4. Butt Hole Road- Conisbrough
This unfortunately named road in Conisbrough was apparently given its name because of a communal water butt which used to be present in the area. The attention it received, including local youths baring their behinds whenever they passed the street and coach loads of American tourists taking photographs of themselves next to the sign, became too much for those who lived there. Some residents even moved out because they could not deal with the constant jokes made at their expense, or the fact that nobody believed their address even existed.
In 2009 the residents of Butt Hole Road, took action to end years of ridicule by paying £300 for a name change to “Archers Way,” in reference to the town’s castle, enabling them to finally live in peace.
5. Whip-ma-wop-ma-gate– York
York’s shortest street with the longest name baffled both tourists and residents alike as to its name and origins.

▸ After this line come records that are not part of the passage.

Relaxed structures from a DFT study of As substituting for Si at the Σ5 (310)[001] symmetric tilt grain boundary in diamond-cubic Si

They can include metastable forms and reference structures, such as a clean host or a free molecule. Learned potentials proposed many of the starting structures, and made any amorphous part.

A periodic cell (AsSi143, net moment 0.2 μB), relaxed in r2SCAN:
144
Lattice="5.4442 8.6081 0 -5.4442 8.6081 0 0 0 31.271" pbc="T T T"
Si -0.728 3.431 0.386
Si -0.727 12.04 0.389
Si -2.532 10.489 0.91
Si 2.91 10.492 0.913
Si -1.74 5.471 0.987
Si -1.739 14.082 0.987
Si -0.317 7.25 1.696
Si -0.312 15.86 1.694
Si 1.07 3.027 1.891
Si 1.071 11.642 1.897
Si -1.617 9.043 2.559
Si 3.826 9.04 2.556
Si 2.343 4.779 2.74
Si 2.348 13.396 2.746
Si 1.034 6.534 3.506
Si 1.023 15.143 3.512
Si -0.259 2.085 3.569
Si -0.259 10.695 3.575
Si -3.006 8.228 4.318
Si 2.434 8.23 4.318
Si -1.665 3.835 4.366
Si -1.652 12.47 4.358
Si -0.365 5.635 5.17
Si -0.312 14.216 5.215
Si -4.363 9.885 5.291
Si 1.094 9.895 5.292
Si -1.689 7.338 6.088
Si 3.771 7.325 6.057
Si -2.958 11.582 6.094
Si 2.437 11.635 6.116
As 1.057 4.751 6.933
Si 1.057 13.361 6.933
Si -0.291 9.018 6.969
Si 5.151 9.008 6.98
Si -3.035 6.454 7.819
Si 2.456 6.502 7.839
Si 3.799 10.747 7.806
Si -1.629 10.757 7.836
Si -0.329 3.868 8.712
Si -4.389 8.155 8.705
Si 1.044 8.163 8.705
Si -0.284 12.503 8.662
Si -3.002 9.876 9.521
Si 2.445 9.881 9.521
Si -1.684 5.601 9.562
Si -1.671 14.181 9.57
Si 1.098 11.622 10.343
Si 1.113 3.014 10.35
Si -0.317 7.305 10.426
Si -0.32 15.912 10.418
Si 2.436 4.691 11.323
Si -1.657 9.062 11.268
Si 3.787 9.059 11.264
Si 2.437 13.291 11.314
Si -0.262 2.217 12.056
Si 1.024 6.384 12.127
Si -0.257 10.824 12.06
Si 1.024 14.987 12.119
Si -3.101 8.13 12.887
Si 2.346 8.133 12.89
Si -1.616 3.873 13.075
Si -1.614 12.479 13.078
Si -4.373 9.884 13.737
Si 1.07 9.883 13.741
Si -0.313 5.663 13.941
Si -0.31 14.27 13.939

Its original name was Whitnourwhatnourgate and is first mentioned in 1505 which referred directly to its length of only 35m and meant “neither one thing nor the other.” Another theory is that it means “What a street,” which ridiculed its small size. After the 16th Century the street’s name was corrupted after it became a place to flog petty criminals and where the city’s stocks were located, which is possibly how the “Whip ma wop” part came into common usage. The suffix of ‘gate,’ is like many other York streets of Viking origin, from the Norse word for street, ‘gata.’ Nowadays it is to be found on many tourist postcards and photographs.